Until a few years ago most music reproduction was rather flat and it lacked a lot especially in the reproduction of bass notes. This is the the same as comparing the original photograph on the left with the one in the middle. There has been a loss of quality, particularly noticeable in the lower frequencies (the reds, the bass).

What has happened in recent years is that people have begun to associate More Bass with More Good, and they have forgotten what Hi Fi means. High fidelity, sounding the same as the original sound. Now they simply associate more bass with better reproduction. What we get is the equivalent of the photo on the right, very strong in the lower frequencies, see those vibrant reds! Feel that bass! It's undoubtedly something that we were not getting before, but it isn't the music as recorded, it has nothing to do with Hi Fi.

We should wake up. Of course the phrase “too much bass” is a meaningful expression. It is just as meaningful as too red, for exactly the same reason. The right amount of bass in music is the same proportion as in the original sound. So many modern so-called Hi Fi systems and home theatre systems will allow people to reproduce sound with far more bass notes than the original. This can best be illustrated by using the Hi Fi system to listen to ordinary speaking voices. Regular voices of people speaking in a TV studio should not make your diaphragm shake, but they do with many Hi Fi systems with huge subwoofers. This isn't Hi Fi, it's Hi Bass and it sounds as stupid as the idiots that buy it.

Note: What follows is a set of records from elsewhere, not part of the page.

We ran HSE06 on InGaBP3 (P63mc) and found that its electron band mass is 0.24 m_e.
When Ba₄CaO₅ (No. 87) is calculated with HSEsol+SOC (remark: doubtful), the electron band mass is 0.53 m_e.
When LiBSnO₄ (No. 82) is calculated with LAK, the electron band mass is 0.53 m_e.
We ran r²SCAN on Li2O (Fm-3m) (+4.5% uniaxial strain along [111], other dimensions held) and found that its electron band mass is 0.53 m_e.
We ran r2SCAN+D3(BJ)-ATM on CsScS₂O₈ (No. 164) (remark: doubtful) and found that its electron band mass is 1.32 m_e.
We ran r²SCAN on CsKAgAs (No. 40) and found that its electron band mass is 0.29 m_e.
We ran r²SCAN on Cd₄ZnS₅ (No. 160) and found that its electron band mass is 0.16 m_e.
We ran HSE06+D3(BJ) on GeInSbSe (No. 156) and found that its electron band mass is 0.08 m_e.
We ran HSE06 on La₂In₂TeSe₃ (No. 6) (remark: doubtful: the gap is so narrow that the bands may be inverted) and found that its electron band mass is 0.46 m_e.
When Sr4BaS5 (I4/mmm) is calculated with SOGGA11, the electron band mass is 0.46 m_e.
When Fr₂AgBiCl₆ (No. 225) is calculated with r²SCAN, the electron band mass is 0.38 m_e.
When Ca2MoO5 (C2) is calculated with HSEsol, the electron band mass is 2.87 m_e.
We ran r²SCAN on Y₂Si₂S₇ (No. 12) and found that its electron band mass is 0.44 m_e.
When Al₂AsSbO₈ (No. 65) is calculated with MGGAC, the electron band mass is 0.34 m_e.
We ran r²SCAN on Ba₂MgAs₂ (No. 36) and found that its electron band mass is 0.43 m_e.
We ran vdW-DF3-opt1 on Cd₂Mg₄S₅Se (No. 160) and found that its electron band mass is 0.21 m_e.
When TlIn₃H₄S₄ (No. 1) is calculated with HSE06+D3(BJ), the electron band mass is 0.32 m_e.
When C2Br4S2 (P21/c) is calculated with HSE06+D3(BJ), the electron band mass is 1.96 m_e.
When LaHCl₂ (No. 160) is calculated with PBEsol+D3 (remark: doubtful), the electron band mass is 1.94 m_e.
We ran PBEsol on RbMgZnBO₃Br₂ (No. 146) and found that its electron band mass is 0.44 m_e.
We ran LDA on AuSbSe₂ (No. 166) (remark: doubtful) and found that its electron band mass is 0.20 m_e.
When SnBiF₅ (No. 15) is calculated with TASK (remark: doubtful), the electron band mass is 0.57 m_e.
We ran LDA on Al₂NP (No. 31) (remark: doubtful: the gap is so narrow that the bands may be inverted) and found that its electron band mass is 0.24 m_e.
We ran LMBJ on Cu₂InGaTe₄ (No. 121) and found that its electron band mass is 0.19 m_e.
We ran HSE06 on Sr4CdS5 (I4/mmm) and found that its electron band mass is 0.34 m_e.
When InAlSe₂ (No. 62) is calculated with r²SCAN, the electron band mass is 0.32 m_e.
We ran WC+SOC on LiYTe₂ (No. 164) and found that its electron band mass is 0.46 m_e.
We ran PBEsol+D3(BJ) on MgZnSn2P3Sb (P1) (remark: doubtful) and found that its electron band mass is 0.08 m_e.
When InAlPSb (P-4m2) is calculated with r²SCAN, the electron band mass is 0.10 m_e.
We ran AM05+U on CaTaVO₆ (No. 8) (remark: doubtful) and found that its electron band mass is 4.66 m_e.
When ScAlO₃ (No. 161) is calculated with MVS (remark: doubtful), the electron band mass is 2.81 m_e.
When LaYO2H2 (P-4m2) (1 + 1 superlattice) is calculated with PBEsol, the electron band mass is 0.60 m_e.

Before dismissing this as the rantings of a middle aged man try testing your own Hi Fi system by recording some real life ordinary male speaking voices and playing them back at ordinary speaking volumes. Play the sound on your Hi Fi and see if you get His Master's Voice, or Darth Vader's voice. If you have a musical instrument capable of reliably producing a good pure bass note test that as well with a live recording. The correct setting is the one that reproduces that note in all its range, not the one that sounds like it has the most bass.

© 1999 - 2008 by Martin Willett.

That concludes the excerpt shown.